[Math] intensity transformation 16-bit image to a 8-bit image

image processing

Give an intensity transformation function T for converting a 16-bit image to a 8-bit image, i.e. T takes an integer from {0,1,2,…,65535} and returns an integer from {0,1,2,…,255}.

Can we use $s = T(r) = \left \lfloor \sqrt{r}\right \rfloor$?

Best Answer

You can certainly use whatever you'd like. However, this won't produce an even-looking image. Why? Look at a table of what input maps to what output: $$\begin{array}{|c|c|}\hline \text{Input} & \text{Output} \\ \hline 1 & 1 \\ \hline \vdots & \vdots \\ \hline 4 & 2 \\ \hline \vdots & \vdots \\ \hline 9 & 3 \\ \hline \vdots & \vdots \\ \hline 16 & 4 \\ \hline \vdots & \vdots \\ \hline 25 & 5 \\\hline \end{array}$$

Ok. So that was interesting and trivial. What does this mean? Notice that the input maps $3$ digits to $1$, $5$ digits to $2$, $7$ digits to $3$, etc. This indicates that the image will be more weighted in the lighter/higher colors.

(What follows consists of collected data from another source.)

Relaxed structures: Sr2Bi2O5

In Sr2Bi2O5, one Bi atom in 8 (site 2 of 2) was replaced by Si, Ti or Cd. All runs used one cell of 36 atoms, in which the atoms and the lattice relaxed.

Sr2Bi2O5 (Pnma), relaxed in r2SCAN+D3(BJ)-ATM:
{"group": "Pnma", "cell": {"a": 14.265, "b": 6.172, "c": 7.636}, "sites": [["Bi", "4c", 0.1854, 0.75, 0.3846], ["Bi", "4c", 0.1923, 0.75, 0.8677], ["O", "4c", 0.2433, 0.75, 0.128], ["O", "8d", 0.0871, 0.5099, 0.3676], ["O", "8d", 0.0933, 0.5108, 0.8818], ["Sr", "4c", 0.0536, 0.25, 0.1232], ["Sr", "4c", 0.0658, 0.25, 0.6267]]}

Sr2Bi2O5 (Pnma), relaxed in HSE03:
{"group": "Pnma", "cell": {"a": 14.564, "b": 6.17, "c": 7.683}, "sites": [["Bi", "4c", 0.1812, 0.75, 0.3821], ["Bi", "4c", 0.1885, 0.75, 0.8712], ["O", "4c", 0.2378, 0.75, 0.1286], ["O", "8d", 0.0855, 0.5109, 0.3675], ["O", "8d", 0.0921, 0.5116, 0.8819], ["Sr", "4c", 0.0527, 0.25, 0.1235], ["Sr", "4c", 0.066, 0.25, 0.6267]]}

Si substituting for Bi (site 2 of 2) in Sr2Bi2O5 (Pnma), 1 in 8, spin-polarized, relaxed in r2SCAN:
36
Lattice="0 6.1429 0 -0.0641 0 7.6267 14.3402 0 -0.1214" pbc="T T T"
O 13.017 0.066 0.841
O 13.017 3.006 0.841
Sr 6.113 4.607 0.838
Bi 9.755 4.607 0.776
Bi 11.607 1.536 0.935
O 8.335 3.141 0.881
O 8.335 6.073 0.881
Sr 0.818 1.536 0.989
O 3.463 4.607 1.074
Bi 4.392 1.536 2.721
O 10.565 4.607 2.74
O 5.81 0.065 2.785
Sr 7.894 1.536 2.757
O 5.81 3.007 2.785
Sr 13.4 4.607 2.783
O 1.25 3.127 2.898
O 1.25 6.088 2.898
Bi 2.65 4.607 3.028
Bi 11.648 1.536 4.615
O 8.414 3.142 4.631
Sr 6.316 4.607 4.631
O 8.414 6.072 4.631
O 13.049 0.062 4.745
O 13.049 3.01 4.745
Bi 9.843 4.607 4.726
Sr 0.921 1.536 4.878
O 3.898 1.536 4.892
Si 4.835 1.536 6.256
O 5.739 0.194 6.437
O 5.739 2.877 6.437
Sr 8.066 1.536 6.566
O 10.798 1.536 6.572
Sr 13.534 4.607 6.62
Bi 2.709 4.607 6.7
O 1.26 3.153 6.781
O 1.26 6.061 6.781

Si substituting for Bi (site 2 of 2) in Sr2Bi2O5 (Pnma), 1 in 8, spin-polarized, relaxed in PBEsol (doubtful):
36
Lattice="0 6.1086 0 -0.0673 0 7.5607 14.215 0 -0.1274" pbc="T T T"
O 12.895 0.054 0.838
O 12.895 3 0.838
Sr 6.079 4.581 0.831
Bi 9.7 4.581 0.758
Bi 11.48 1.527 0.942
O 8.27 3.113 0.865
O 8.27 6.049 0.865
Sr 0.79 1.527 0.99
O 3.485 4.581 1.08
Bi 4.331 1.527 2.578
O 5.764 0.056 2.739
Sr 7.813 1.527 2.726
O 5.764 2.999 2.739
O 10.525 4.581 2.721
Sr 13.296 4.581 2.761
O 1.245 3.099 2.877
O 1.245 6.063 2.877
Bi 2.653 4.581 3.031
Bi 11.534 1.527 4.56
O 8.328 3.116 4.586
Sr 6.26 4.581 4.563
O 8.328 6.046 4.586
O 12.935 0.049 4.703
O 12.935 3.006 4.703
Bi 9.768 4.581 4.699
Sr 0.935 1.527 4.841
O 3.752 1.527 4.893
Si 4.793 1.527 6.157
O 5.674 0.18 6.377
O 5.674 2.874 6.377
Sr 8.008 1.527 6.506
O 10.649 1.527 6.512
Bi 2.693 4.581 6.645
Sr 13.418 4.581 6.564
O 1.236 3.127 6.736
O 1.236 6.036 6.736

Ti substituting for Bi (site 2 of 2) in Sr2Bi2O5 (Pnma), 1 in 8, spin-polarized, relaxed in r2SCAN:
36
Lattice="0 6.1678 0 -0.0266 0 7.6437 14.325 0 -0.0498" pbc="T T T"
O 13.005 0.066 0.887
O 13.005 3.017 0.887
Sr 6.147 4.626 0.923
Bi 9.77 4.626 0.854
Sr 0.809 1.542 0.976
Bi 11.597 1.542 0.992
O 8.357 3.15 0.968
O 8.357 6.101 0.968
O 3.468 4.626 1.084
Bi 4.374 1.542 2.66
Sr 7.882 1.542 2.839
O 10.59 4.626 2.816
Sr 13.387 4.626 2.841
O 5.793 0.073 2.855
O 5.793 3.011 2.855
O 1.237 3.145 2.867
O 1.237 6.107 2.867
Bi 2.637 4.626 3.032
Bi 11.672 1.542 4.691
O 8.439 3.153 4.701
Sr 6.349 4.626 4.687
O 8.439 6.098 4.701
O 13.068 0.06 4.824
Sr 0.962 1.542 4.846
O 3.729 1.542 4.76
O 13.068 3.024 4.824
Bi 9.863 4.626 4.801
Ti 4.793 1.542 6.285
O 5.813 0.109 6.56
O 10.817 1.542 6.648
O 5.813 2.975 6.56
Sr 8.115 1.542 6.657
Bi 2.763 4.626 6.726
Sr 13.568 4.626 6.688
O 1.328 3.159 6.78
O 1.328 6.093 6.78

Ti substituting for Bi (site 2 of 2) in Sr2Bi2O5 (Pnma), 1 in 8, spin-polarized, relaxed in PBEsol:
36
Lattice="0 6.1264 0 -0.0279 0 7.5947 14.1913 0 -0.0525" pbc="T T T"
Bi 9.703 4.595 0.835
O 12.885 0.054 0.881
O 12.885 3.009 0.881
Sr 6.102 4.595 0.916
Sr 0.796 1.532 0.97
Bi 11.471 1.532 0.995
O 8.283 3.118 0.952
O 8.283 6.072 0.952
O 3.482 4.595 1.076
Bi 4.317 1.532 2.623
O 5.746 0.059 2.828
Sr 7.801 1.532 2.815
O 5.746 3.004 2.828
O 10.538 4.595 2.797
Sr 13.27 4.595 2.822
O 1.234 3.11 2.853
O 1.234 6.079 2.853
Bi 2.639 4.595 3.023
Bi 11.539 1.532 4.647
O 8.352 3.121 4.668
Sr 6.291 4.595 4.65
O 8.352 6.068 4.668
O 12.94 0.047 4.786
Sr 0.946 1.532 4.816
O 3.674 1.532 4.764
O 12.94 3.016 4.786
Bi 9.784 4.595 4.778
Ti 4.716 1.532 6.278
O 5.745 0.108 6.514
O 5.745 2.955 6.514
Sr 8.029 1.532 6.608
O 10.669 1.532 6.604
Sr 13.446 4.595 6.642
O 1.305 3.128 6.734
Bi 2.75 4.595 6.671
O 1.305 6.062 6.734

Ti substituting for Bi (site 2 of 2) in Sr2Bi2O5 (Pnma), 1 in 8, spin-polarized, relaxed in HSE03:
36
Lattice="0 6.1579 0 -0.024 0 7.6571 14.5028 0 -0.0444" pbc="T T T"
O 13.178 0.07 0.895
O 13.178 3.009 0.895
Sr 6.214 4.618 0.928
Bi 9.848 4.618 0.876
Sr 0.806 1.539 0.978
Bi 11.778 1.539 0.984
O 8.447 3.147 0.977
O 8.447 6.089 0.977
O 3.461 4.618 1.074
Bi 4.465 1.539 2.696
O 10.656 4.618 2.825
O 5.874 0.075 2.872
Sr 7.97 1.539 2.853
O 5.874 3.004 2.872
O 1.244 3.145 2.868
Sr 13.564 4.618 2.851
O 1.244 6.092 2.868
Bi 2.637 4.618 3.012
O 3.807 1.539 4.745
Bi 11.858 1.539 4.718
O 8.538 3.151 4.722
Sr 6.445 4.618 4.709
O 8.538 6.086 4.722
O 13.246 0.064 4.836
O 13.246 3.015 4.836
Bi 9.952 4.618 4.802
Sr 0.973 1.539 4.852
Ti 4.91 1.539 6.248
O 5.895 0.1 6.583
O 5.895 2.979 6.583
Sr 8.224 1.539 6.681
O 11.013 1.539 6.664
Bi 2.764 4.618 6.74
Sr 13.749 4.618 6.703
O 1.34 3.156 6.792
O 1.34 6.08 6.792

Ti substituting for Bi (site 2 of 2) in Sr2Bi2O5 (Pnma), 1 in 8, spin-polarized, relaxed in HSE06:
36
Lattice="0 6.1565 0 -0.0235 0 7.6549 14.4942 0 -0.0436" pbc="T T T"
O 13.169 0.071 0.895
O 13.169 3.008 0.895
Sr 6.21 4.617 0.928
Bi 9.843 4.617 0.877
Sr 0.806 1.539 0.978
Bi 11.771 1.539 0.984
O 8.443 3.147 0.978
O 8.443 6.088 0.978
O 3.457 4.617 1.073
Bi 4.463 1.539 2.696
O 10.648 4.617 2.825
O 5.869 0.075 2.872
Sr 7.967 1.539 2.853
O 5.869 3.003 2.872
O 1.244 3.145 2.867
Sr 13.556 4.617 2.851
O 1.244 6.09 2.867
Bi 2.635 4.617 3.01
O 3.804 1.539 4.739
Bi 11.851 1.539 4.718
O 8.534 3.151 4.721
Sr 6.441 4.617 4.708
O 8.534 6.084 4.721
O 13.238 0.065 4.836
O 13.238 3.013 4.836
Bi 9.946 4.617 4.801
Sr 0.973 1.539 4.851
Ti 4.908 1.539 6.243
O 5.891 0.1 6.583
O 5.891 2.978 6.583
Sr 8.22 1.539 6.68
O 11.009 1.539 6.663
Bi 2.764 4.617 6.738
Sr 13.741 4.617 6.702
O 1.341 3.156 6.79
O 1.341 6.079 6.79

Cd substituting for Bi (site 2 of 2) in Sr2Bi2O5 (Pnma), 1 in 8, spin-polarized, relaxed in r2SCAN:
36
Lattice="0 6.1629 0 0.0567 0 7.6441 14.3918 0 0.1065" pbc="T T T"
Sr 0.795 1.541 0.94
O 13.07 0.066 0.991
O 13.07 3.015 0.991
Bi 9.848 4.622 1.018
Bi 11.659 1.541 1.121
O 3.507 4.622 1.121
Sr 6.232 4.622 1.094
O 8.447 3.143 1.159
O 8.447 6.101 1.159
Bi 4.471 1.541 2.537
O 1.194 3.156 2.797
O 1.194 6.088 2.797
O 5.834 0.084 3.038
Sr 7.961 1.541 3.016
O 5.834 2.997 3.038
Bi 2.594 4.622 3.036
O 10.701 4.622 2.972
Sr 13.433 4.622 2.965
O 3.482 1.541 4.384
Sr 1.002 1.541 4.785
Sr 6.471 4.622 4.845
Bi 11.788 1.541 4.852
O 8.552 3.145 4.851
O 8.552 6.1 4.851
O 13.183 0.055 4.984
O 13.183 3.027 4.984
Bi 9.967 4.622 4.959
Cd 4.837 1.541 5.937
Bi 2.93 4.622 6.747
O 5.987 0.021 6.783
Sr 8.171 1.541 6.843
O 10.93 1.541 6.798
O 5.987 3.06 6.783
O 1.498 3.15 6.756
Sr 13.763 4.622 6.818
O 1.498 6.094 6.756

Cd substituting for Bi (site 2 of 2) in Sr2Bi2O5 (Pnma), 1 in 8, spin-polarized, relaxed in PBEsol:
36
Lattice="0 6.1272 0 0.0505 0 7.5917 14.252 0 0.0951" pbc="T T T"
Sr 0.784 1.532 0.935
O 12.943 0.055 0.976
O 12.943 3.009 0.976
Bi 9.775 4.595 0.994
Bi 11.526 1.532 1.116
O 8.373 3.111 1.139
O 3.513 4.595 1.123
Sr 6.177 4.595 1.066
O 8.373 6.08 1.139
Bi 4.411 1.532 2.501
O 1.182 3.127 2.786
O 1.182 6.064 2.786
O 10.644 4.595 2.945
Sr 13.309 4.595 2.937
O 5.782 0.073 3.002
Sr 7.873 1.532 2.987
O 5.782 2.99 3.002
Bi 2.589 4.595 3.035
O 3.426 1.532 4.361
Sr 0.976 1.532 4.758
Bi 11.64 1.532 4.801
O 8.468 3.114 4.812
Sr 6.406 4.595 4.81
O 8.468 6.077 4.812
O 13.04 0.042 4.939
O 13.04 3.022 4.939
Bi 9.886 4.595 4.93
Cd 4.792 1.532 5.895
O 10.765 1.532 6.746
O 1.471 3.123 6.708
O 5.912 3.065 6.727
Bi 2.916 4.595 6.697
O 1.471 6.068 6.708
O 5.912 6.126 6.727
Sr 8.062 1.532 6.788
Sr 13.631 4.595 6.761

Cd substituting for Bi (site 2 of 2) in Sr2Bi2O5 (Pnma), 1 in 8, spin-polarized, relaxed in r2SCAN+D3(BJ)-ATM:
36
Lattice="0 6.1483 0 0.0589 0 7.6085 14.2662 0 0.111" pbc="T T T"
Sr 0.799 1.537 0.933
O 12.954 0.065 0.989
O 12.954 3.009 0.989
Bi 9.785 4.611 1.009
Bi 11.544 1.537 1.13
O 3.498 4.611 1.129
Sr 6.187 4.611 1.097
O 8.384 3.134 1.155
O 8.384 6.088 1.155
Bi 4.426 1.537 2.494
O 1.191 3.149 2.785
O 1.191 6.074 2.785
O 5.781 0.084 3.024
Sr 7.902 1.537 3.008
O 5.781 2.99 3.024
Bi 2.589 4.611 3.041
O 10.621 4.611 2.966
Sr 13.317 4.611 2.955
O 3.436 1.537 4.336
Sr 0.982 1.537 4.763
Bi 11.664 1.537 4.826
O 8.48 3.137 4.84
Sr 6.408 4.611 4.826
O 8.48 6.086 4.84
O 13.059 0.053 4.966
O 13.059 3.021 4.966
Bi 9.896 4.611 4.954
Cd 4.77 1.537 5.901
O 1.51 3.14 6.721
Bi 2.941 4.611 6.718
O 1.51 6.083 6.721
O 5.906 0.018 6.761
Sr 8.091 1.537 6.818
O 10.816 1.537 6.774
O 5.906 3.056 6.761
Sr 13.651 4.611 6.79

Cd substituting for Bi (site 2 of 2) in Sr2Bi2O5 (Pnma), 1 in 8, spin-polarized, relaxed in HSE03:
36
Lattice="0 6.1436 0 0.0649 0 7.6792 14.6008 0 0.1209" pbc="T T T"
Sr 0.784 1.536 0.938
O 13.264 0.067 1.008
O 13.264 3.005 1.008
Bi 11.865 1.536 1.115
O 3.507 4.608 1.09
Sr 6.315 4.608 1.137
Bi 9.945 4.608 1.051
O 8.542 3.143 1.179
O 8.542 6.073 1.179
Bi 4.568 1.536 2.613
O 1.209 3.146 2.795
O 1.209 6.069 2.795
Sr 8.076 1.536 3.039
Bi 2.605 4.608 3.006
O 10.783 4.608 2.99
Sr 13.657 4.608 2.983
O 5.936 0.081 3.078
O 5.936 2.991 3.078
O 3.57 1.536 4.441
Sr 1.033 1.536 4.79
Bi 12.015 1.536 4.888
O 8.66 3.145 4.883
Sr 6.591 4.608 4.878
O 8.66 6.07 4.883
O 13.398 0.057 5.006
O 13.398 3.015 5.006
Bi 10.08 4.608 4.968
Cd 4.905 1.536 5.986
O 6.149 0.106 6.842
O 11.164 1.536 6.829
O 6.149 2.966 6.842
O 1.49 3.143 6.783
Bi 2.907 4.608 6.767
O 1.49 6.072 6.783
Sr 8.351 1.536 6.887
Sr 13.964 4.608 6.853

Cd substituting for Bi (site 2 of 2) in Sr2Bi2O5 (Pnma), 1 in 8, spin-polarized, relaxed in HSE06:
36
Lattice="0 6.1417 0 0.0657 0 7.6762 14.5936 0 0.1223" pbc="T T T"
Sr 0.785 1.535 0.938
O 13.257 0.067 1.008
O 13.257 3.004 1.008
Bi 11.86 1.535 1.115
O 3.504 4.606 1.09
Sr 6.312 4.606 1.138
Bi 9.941 4.606 1.053
O 8.539 3.143 1.18
O 8.539 6.07 1.18
Bi 4.566 1.535 2.611
O 1.209 3.146 2.794
O 1.209 6.067 2.794
Sr 8.072 1.535 3.04
Bi 2.604 4.606 3.005
O 10.776 4.606 2.991
Sr 13.651 4.606 2.983
O 5.933 0.082 3.078
O 5.933 2.989 3.078
O 3.568 1.535 4.437
Sr 1.033 1.535 4.788
Bi 12.01 1.535 4.888
O 8.656 3.145 4.882
Sr 6.587 4.606 4.878
O 8.656 6.067 4.882
O 13.392 0.058 5.006
O 13.392 3.013 5.006
Bi 10.075 4.606 4.967
Cd 4.903 1.535 5.981
O 6.146 0.109 6.842
O 11.162 1.535 6.828
O 6.146 2.962 6.842
O 1.492 3.143 6.781
Bi 2.907 4.606 6.765
O 1.492 6.07 6.781
Sr 8.348 1.535 6.886
Sr 13.958 4.606 6.852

Another way to look at this is to say that the ideal image transformation would have the midpoint be the same on both. That is, if you plug $\frac{2^{16}}{2}$ into the transformation, you'd get back $\frac{2^8}{2}$. The same goes for all other denominators: $\frac{2^{16}}{4} \to \frac{2^8}{4}$, etc.

You may want to look at using the $\log_2(x)$ function... (not sure how this would pan out, but it could work).